Barely 6 years old, Shug Frazier doesn't quite comprehend the financial settlement his mother won from the city of Springfield this week. It amounts to almost $650,000 -- $500,000 in cash plus an annuity that will pay $1,100 per month for 131 months. But for some reason, Shug has it in his head that the amount is $98. Still, he's thrilled.

"We got $98?!" he excitedly asked his mom, Renatta Frazier.

"That says it all for me," she said, hours after the settlement had been formally announced by Mayor Tim Davlin. "That's how I think about it. This agreement should send the message that it's not about the money. It's about closure. It's about moving on."

Frazier had been among a group of nine African-American current and former Springfield police officers who, in January 2003, filed a racial discrimination lawsuit against several high-ranking law enforcement officials and the city of Springfield. Two plaintiffs were subsequently dismissed from the case, and last week, the city filed a motion to sever Frazier's case from the others'. Her attorney, Courtney Cox, did not oppose the motion, thereby opening an avenue for the city to settle with Frazier. Under the settlement, Cox will receive more than $200,000.

To become official, the settlement will have to be approved by the City Council.
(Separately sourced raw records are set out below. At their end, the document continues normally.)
{"compound": "amorphous GaZnO_x (Ga/Zn = 1/2)", "system": "Zn atom (bonded to 4 O; 3.90 Å from the defect) at an O vacancy (charge 0; the missing O was bonded to 1 Ga and 2 Zn; nearest metals Zn at 1.4 Å, Ga at 1.5 Å, Zn at 2.2 Å, Ga at 3.2 Å and Ga at 3.5 Å)", "method": "r2SCAN", "remark": "not checked against measurements; a learned potential made the glass; with the core hole its sign may differ", "initial-state contribution to the Zn 1s binding energy shift from the average over Zn atoms in the defect-free film [eV]": 0.04, "initial-state chemical shift of the Zn 1s XPS binding energy from the same atom's defect-free value [eV]": 0.00}
{"compound": "the gas-phase dissociative ionization e⁻ + AsH2(NEtMe) → AsH(NEtMe)⁺ + H + 2 e⁻", "method": "ωB97M-V//ωB97X-D3(BJ)", "remark": "not checked against measurements", "thermodynamic threshold (T = 0 K) [eV]": 9.48}
{"compound": "TiSi2(001) (Strukturbericht C54, clean surface)", "system": "Al atom (in C2H6AlCl; bonded to 2 C and Cl, and to 2 Si and 2 Ti of the surface) of reacted AlMe2Cl (inserted into a surface bond), θ = 0.64 nm⁻²", "method": "RPBE ΔSCF on r2SCAN+rVV10 geometries", "remark": "not checked against measurements; the thin slab distorts; the surface is metastable, as it has a lower form; other products may be lower", "vacuum-referenced Al 2p3/2 BE shift (adsorbate-free substrate's work function added) from the vapor-phase Me2AlCl value for Al with bonds to 2 C and Cl [eV]": -3.01}
{"compound": "gaseous Ti(NMe2)", "system": "name: (dimethylamido)titanium", "method": "PBE0-D3(BJ)//ωB97X-D3(BJ)", "remark": "the doublet is spin-contaminated, so the true gap may differ much; a ground state's spin is unsure", "electronic energy of the doublet relative to the quartet [eV]": 0.38}
{"compound": "amorphous In-Ga-Zn-O (In:Ga:Zn = 1:1:2)", "system": "In atom (bonded to 4 O and 1 H; to 4 O without the defect; 1.97 Å from the defect) at interstitial H (charge -1; as H on metal; nearest metals Zn at 1.7 Å, In at 2.0 Å, Zn at 2.5 Å, Ga at 3.1 Å and Zn at 3.1 Å)", "method": "r2SCAN", "remark": "not checked against measurements; a learned potential made the glass; usually not the lowest form at this charge; without the cell's charged background, about 0.2 eV higher per unit of positive charge; with the core hole its sign may differ", "initial-state contribution to the In 1s binding energy shift from the average over In atoms in the defect-free film [eV]": 0.27, "initial-state chemical shift of the In 1s XPS binding energy from the same atom's defect-free value [eV]": -0.35}
{"compound": "clean (100) surface of TiN", "system": "reaction [C2H3O2]* + Ru(dmbd)(CO)3 → [C2H3O2]Ru(dmbd)(CO)2* + CO (Ru(dmbd)(CO)3 = tricarbonyl(2,3-dimethylbutadiene)ruthenium) at a full inhibitor layer of acetic acid (bound by AcOH → C2H3O2* + ½ H2; 5.6 per nm²), less one molecule per cell,, slab cell with a surface area of 1.78 nm²", "method": "rev-vdW-DF2//r2SCAN+rVV10", "remark": "not checked against measurements; a spectator ligand has slipped on or left its metal", "energy change of reaction from isolated reactants to adsorbed products [eV]": 1.89}
{"compound": "[B(OH)3](aq) + H4SiO4(aq) = [B(H3SiO4)(OH)2](aq) + H2O", "system": "ligand, in any protonation state: silicate", "method": "ωB97M-V/SMD//B3LYP-D4 with 12 explicit outer waters", "remark": "not checked against measurements, and ωB97M-V/SMD's mean absolute error on binding constants is 1.8 log units", "log K value for the reaction at 25 °C": 0.3, "ΔrG⦵(25 °C) [kJ/mol]": -1.9}
{"compound": "gaseous P(NH2)", "system": "name: amidophosphorus", "method": "PBE0-D3(BJ)//ωB97X-D3(BJ)", "remark": "not checked against measurements; a ground state's spin is unsure", "ionisation energy (vertical) [eV]": 7.83, "adiabatic ionization energy [eV]": 7.57, "EA (vertical) [eV]": 0.47, "EA (adiabatic) [eV]": 0.51}
{"compound": "EtI adsorbed on bare Co(0001)", "system": "intact molecule, surface coverage 1.19 nm^-2", "method": "r2SCAN+rVV10", "remark": "at best metastable, as a reacted form is lower in r2SCAN+rVV10", "adsorbate net charge from Bader analysis [e]": 0.05, "ΔΦ [eV]": -1.33, "absolute value of the Hirshfeld magnetic moment on the adsorbate [Bohr magnetons]": 0.05}
{"compound": "an isolated pair of neutral Mn and Te atoms", "system": "lowest electronic state found, relative to the separate atoms", "method": "scalar-relativistic CCSD(T)", "remark": "not checked against measurements", "interaction energy at a separation of 1.3 Å [eV]": 47.60, "interaction energy at a separation of 1.5 Å [eV]": 20.16, "interaction energy at a separation of 1.6 Å [eV]": 12.57, "interaction energy at a separation of 1.8 Å [eV]": 3.905, "interaction energy at a separation of 2 Å [eV]": 0.081, "interaction energy at a separation of 2.2 Å [eV]": -1.394}
{"compound": "Gd-doped rocksalt AlN with 16.7% of the cation sites substituted", "system": "fully relaxed, single Al40Gd8N48 SQS", "method": "HSE06 on r2SCAN+rVV10 geometries", "remark": "this method missed its lab check; 4f levels left out", "computed VBM–CBM gap (counting any defect levels) [eV]": 3.15}
{"compound": "bare NiAl (110) substrate", "system": "surface Al atom (bonded to 6 Ni and 3 Al, and to F of the adsorbate; 0.1 Å above the adsorbate-free surface's top heavy atom) beside reacted WF6 (split into F5W (on Al and Ni) and F (on Al)), θ = 1.08 nm⁻²", "method": "PBEsol ΔSCF on r2SCAN+rVV10 geometries", "remark": "its lab check passed, but had no case like this; its calibration, in a metal, may not carry over; other products may be lower", "Al 2p3/2 XPS peak position on a Fermi-referenced binding-energy scale calibrated with one measured line [eV]": 72.93}
{"compound": "H-terminated Si(001)-(2×1) under +3.0% biaxial strain", "system": "reaction SiH4(g) + H* → SiH3* + H2(g) (exchange with a surface group; the molecule's Si atom gives one of its own H atoms to the leaving group, and takes the surface's) at a surface Si atom, lateral cell area of 2.51 nm²", "method": "transition-state theory on ωB97M-V//r2SCAN+rVV10", "remark": "not checked against measurements", "base-10 logarithm of the per-site rate (s⁻¹, per free site) of barrier crossing from the gas at 1 Torr and 400 °C": -11.7, "base-10 logarithm of the per-site rate (s⁻¹, per free site) of barrier crossing from the gas at 1 Torr and 600 °C": -7.9, "base-10 logarithm of the per-site rate (s⁻¹, per free site) of barrier crossing from the gas at 1 Torr and 800 °C": -5.4, "base-10 logarithm of the per-site rate (s⁻¹, per free site) of barrier crossing from the gas at 1 Torr and 1000 °C": -3.7, "log10 k_ads→TS (k in s⁻¹) at 400 °C": -4.9, "log10 k_ads→TS (k in s⁻¹) at 600 °C": -0.7}
{"compound": "electrode reaction [Co(OH)2(H2O)4]⁺ + e⁻ = [Co(OH)2(H2O)4] in aqueous solution", "method": "LC-ωPBE-D3(BJ)/SMD//B3LYP-D4 with no outer waters and a literature proton hydration energy", "remark": "the same calculation in ωB97M-V/SMD missed its lab check; the method's mean absolute error on like measurements is 0.44 V", "standard potential E° vs. SHE [V]": 1.08}
{"compound": "fourth transition state in the aqueous cleavage of the Si-N bond of Si(NHSiH3)(NH2)2-NHSiH3 (a cluster model of silicon nitride) by HF2⁻", "system": "3 further explicit waters, etchant at 1 mol/L, associative path; at this point: Si-N breaks", "method": "B3LYP-D4/C-PCM", "Si(central)–N(leaving) bond length [Å]": 2.808, "imaginary frequency magnitude [cm⁻¹]": 47}
{"compound": "aqueous cleavage of the B-N bond of B(OH)2-NHBH2 (a cluster model of boron nitride) by H3PO4", "system": "microsolvated by 3 extra waters, 1 mol/L etchant, associative route", "method": "LC-ωPBE-D3(BJ)/SMD//B3LYP-D4", "remark": "this method missed its lab check", "Gibbs energy ΔG at 25 °C of the third intermediate (an adduct) referenced to infinitely separated reactants [kJ/mol]": 50.5, "free energy of the fourth transition state (B–N bond breaking with hydrogen transfer) with respect to the isolated reactants at 25 °C [kJ/mol]": 74.3, "G_rel of the product complex (25 °C, reference: infinitely separated reactants) [kJ/mol]": 8.4}
{"compound": "Ti3AlC2", "space_group": "P63/mmc", "method": "PBEsol", "remark": "not checked against measurements", "λe-ph": 0.187, "electron–phonon transport coupling parameter λtr for current along a": 0.196, "transport EPC constant λtr (c axis)": 0.192, "Allen-Dynes logarithmic average phonon frequency [meV]": 37.1}
{"compound": "amorphous In-Ga oxide (In:Ga = 1:2)", "system": "O atom (neighbours Ga at 1.87 Å (which has 3 O), Ga at 1.95 Å (5 O), In at 2.12 Å (5 O); 2.69 Å from the defect) at interstitial H (charge -1; as H on metal; nearest metals Ga at 1.5 Å, In at 3.0 Å, In at 3.0 Å, Ga at 3.1 Å and Ga at 3.2 Å)", "method": "HSE06 ΔSCF on r2SCAN geometries", "remark": "not checked against measurements; a learned potential made the glass; usually not the lowest form at this charge; without the cell's charged background, about 0.2 eV higher per unit of positive charge", "O 1s core-level binding energy shift relative to the O average in the defect-free film [eV]": -0.01}
{"compound": "bare (0001) face of ruthenium", "system": "reaction AlMe3 → AlMe2* + Me* (AlMe3 = trimethylaluminium) at a full inhibitor layer of (dimethylamino)trimethylsilane (bound by SiMe3(NMe2) → SiC5H14N* + ½ H2; 1.9 per nm²), supercell area 1.57 nm², p_gas = 10 Pa", "method": "transition-state theory on r2SCAN+rVV10", "remark": "not checked against measurements; from a constrained structure, not a true saddle; other bonds change too; the inhibitors move aside, over an unknown barrier; the product can fall back, so it assumes a further step that takes 1 s; the top may be a constrained point on the way into the layer; with estimated vibrations", "log10 of the net turnover frequency in s⁻¹ at 150 °C, neglecting competing reactions": 3.1, "log10 of the net turnover frequency in s⁻¹ at 250 °C, neglecting competing reactions": 2.3, "log10 of the net turnover frequency in s⁻¹ at 350 °C, neglecting competing reactions": 0.5}
{"compound": "α-quartz SiO2(0001) with 9.7 geminal silanols per nm²", "system": "C atom (in C8H25N4Zr; bonded to 3 H and N; one of 8 alike) of reacted Zr(NMe2)4 (turned into C8H25N4Zr (with H from the slab, on O)), coverage 0.70 per nm²", "method": "r2SCAN ΔSCF on r2SCAN+rVV10 geometries", "remark": "its lab check passed, but had no case like this; other products may be lower", "EB(C 1s) (adsorbate-free surface E_vac = 0, calibrated to one experimental line) [eV]": 290.68}
{"compound": "wurtzite AlN with Zn on 16.7% of the cation sites and Ti on 16.7% of the cation sites", "system": "(0001) film at +1% biaxial strain, one quasi-random Al32Zn8Ti8N48 cell", "method": "PBEsol", "remark": "not checked against measurements", "longitudinal acoustic velocity along c (open circuit) [km s⁻¹]": 8.54}
{"compound": "C-type yttria", "system": "zirconium incorporated on the yttrium sublattice (Zr(Y)), charge +1, on the Y site with 6 O at 2.25 to 2.33 Å, atom: O with 1 Zr at 2.11 Å and 3 Y at 2.32 to 2.39 Å, 2.1 Å from the defect", "method": "HSE06 ΔSCF on r2SCAN geometries", "remark": "such values missed their lab check", "O 1s core-level shift relative to the perfect crystal [eV]": 0.63}
{"compound": "an isolated pair of neutral Cu and Xe atoms", "system": "lowest electronic state found, relative to the separate atoms", "method": "scalar-relativistic CCSD(T)", "remark": "not checked against measurements", "interaction energy at a separation of 0.3 Å [eV]": 9474.6, "interaction energy at a separation of 0.5 Å [eV]": 2266.4, "interaction energy at a separation of 0.9 Å [eV]": 270.2, "interaction energy at a separation of 1 Å [eV]": 165.5, "interaction energy at a separation of 1.1 Å [eV]": 103.6, "interaction energy at a separation of 1.2 Å [eV]": 66.22}
{"compound": "interstitial O in non-crystalline In-Zn oxide of metal ratio In:Zn = 2:1", "system": "charge 0, as a peroxide ion, with O bonded to Zn at 2.08 Å, In at 2.18 Å, In at 2.44 Å, and O bonded to In at 2.26 Å, In at 2.27 Å", "method": "r2SCAN", "remark": "a learned potential made the glass", "interatomic distance in the O–O bond [Å]": 1.502, "highest harmonic vibrational frequency of the defect atoms (host fixed) [cm⁻¹]": 853, "mean Bader charge on those oxygen atoms [e]": -0.73}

At least two ordinances -- the settlement itself and a bank note to finance it -- will be on the council's April 6 agenda for emergency passage. In a press conference held on short notice Tuesday afternoon, Davlin said he is confident he can get the eight votes needed to pass the ordinances.

From the beginning, Frazier was regarded as the marquee plaintiff in the lawsuit, due to the facts surrounding her brief tenure at SPD. Beginning with a State Journal-Register article published in January 2002, Frazier had been the subject of scores of media reports stating that SPD's internal affairs division was investigating whether she failed to prevent the rape of another officer's daughter. She eventually resigned from the department and, with her family, fled to another state. They returned after an October 2002 investigation by Illinois Times discovered that the allegations were false, that the rape had occurred before Frazier was ever dispatched to the scene.

The idea of separating her case from the other officers' was first suggested publicly by Ward 2 Alderman Frank McNeil several months ago. "I knew Renatta had a damn good case, and I said, 'Hey, we need to sever her out and let the other guys fight their way to the top.' And as usual, I was right," McNeil says.

"With the just unconscionable things that were done to her, a jury would say this was deliberate, this was mean-spirited, and the city needs to be punished. So I thought it was in our best interests to get a settlement out of this so we wouldn't have to face that kind of punitive damages situation."

Still, McNeil says the money can't compensate Frazier fully.

"Nothing can restore her name or her standing in the community," he says. "And the pain she and her family went through is incompensable."

Frazier describes the settlement as bittersweet.

"I have mixed emotions about it, to be honest," she says. "My case is settled, but there's still a very big problem in the Springfield Police Department and the city of Springfield, and that is racial discrimination. It affects those officers every day. They do work in a racially hostile environment."